FULL’S ENTIRE LIABILITY ON ALL CLAIMS OF ANY NATURE ARISING OUT OF OR RELATING TO THIS AGREEMENT OR THE SERVICES WILL BE LIMITED, IN THE AGGREGATE, TO THE AMOUNT PAID BY YOU TO FULL OVER THE TWELVE (12) MONTHS PRECEDING THE EVENT(S) GIVING RISE TO SUCH CLAIMS. IN NO EVENT SHALL FULL BE LIABLE FOR ANY INDIRECT, CONSEQUENTIAL, SPECIAL, INCIDENTAL, OR PUNITIVE DAMAGES (INCLUDING, BUT NOT LIMITED TO, LOST PROFITS, LOSS OF BUSINESS OPPORTUNITY, LOST REVENUE, OR LOSS OF GOODWILL) ON ANY CAUSE OF ACTION, WHETHER IN CONTRACT, TORT, STRICT LIABILITY, OR OTHERWISE, ARISING OUT OF OR RELATING TO THIS AGREEMENT OR THE SERVICES. THE PARTIES EXPRESSLY ACKNOWLEDGE THAT THESE LIMITATIONS ON POTENTIAL LIABILITIES WERE AN ESSENTIAL ELEMENT IN SETTING CONSIDERATION UNDER THIS AGREEMENT.
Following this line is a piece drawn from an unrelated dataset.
Estimates, from a fitted model

For each compound: ML-estimated volume per atom V₀ [Å³]; ML-estimated tensile modulus [GPa]; ML-estimated formation enthalpy [eV/atom]; ML-estimated Debye characteristic temperature [kelvin]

You agree to indemnify, defend, and hold harmless FULL from and against any and all claims, losses, demands, liabilities, costs, and expenses suffered or incurred by FULL as a result of, or in connection with, any third party claim or cause of action against FULL (including, but not limited to, all attorneys’ fees and costs incurred in defending against such claim or cause of action) where the claim or cause of action was or is alleged to have been caused, in whole or in part, by any wrongful act or omission by you, your employee(s), or your other agent(s), including, without limitation, any breach of this Agreement.

MISCELLANEOUS

This Agreement supersedes all previous agreements between you and FULL, in whatever form, and (except for terms describing the monthly charges, overage charges, and allotted monthly minutes associated with the plan you’ve selected) constitutes the full, final, and entire agreement between you and FULL regarding this Agreement’s subject matter. You acknowledge and agree that all promises, representations, statements, and other information that wholly or partly induced you to enter into this Agreement are contained expressly herein. In delivering the Services, FULL shall act solely as an independent contractor, and nothing in this Agreement shall be construed to create any partnership, joint venture, fiduciary, or employment relationship between you and FULL or any of FULL’s employees or other agents.

This Agreement will be construed in accordance with, and all claims relating in any way to your commercial relationship with FULL will be governed by, the laws of the United States and the State of Oregon, excluding the latter’s rules regarding conflict of laws. Any dispute arising out of or related in any way to this Agreement, an alleged breach thereof, or any other aspect of your commercial relationship with FULL shall be settled exclusively by binding arbitration to take place in Multnomah County, Oregon under the Commercial Arbitration Rules of the American Arbitration Association. You agree that the arbitrator(s) in any such arbitration shall have full authority to decide and rule on all aspects of the dispute, including, but not limited to, the issue of the dispute’s arbitrability. You further agree (i) that you will not assert any class, collective, or representative action claims against FULL, whether in arbitration or otherwise, which actions are hereby waived, and (ii) that, in the event of a dispute, you shall submit only your own, individual claim(s) in arbitration and will not seek to represent the interests of any other person or entity.

A failure or delay by either party to enforce any term of this Agreement shall not constitute a waiver of that party’s right to enforce that term or any other term of this Agreement. The provisions of this Agreement may be amended or waived only in a writing signed or otherwise approved by FULL. The provisions of this Agreement are severable, and if any provision hereof is held to be invalid, illegal, or unenforceable in any respect, it shall be enforced to the maximum extent permissible, and the remaining provisions of this Agreement shall not be affected thereby and shall remain in full force and effect. FULL may assign this Agreement without prior notice. You acknowledge and agree that the rights and obligations imposed by this Agreement are unique and personal to you, and that you may not assign this Agreement without FULL’s written consent.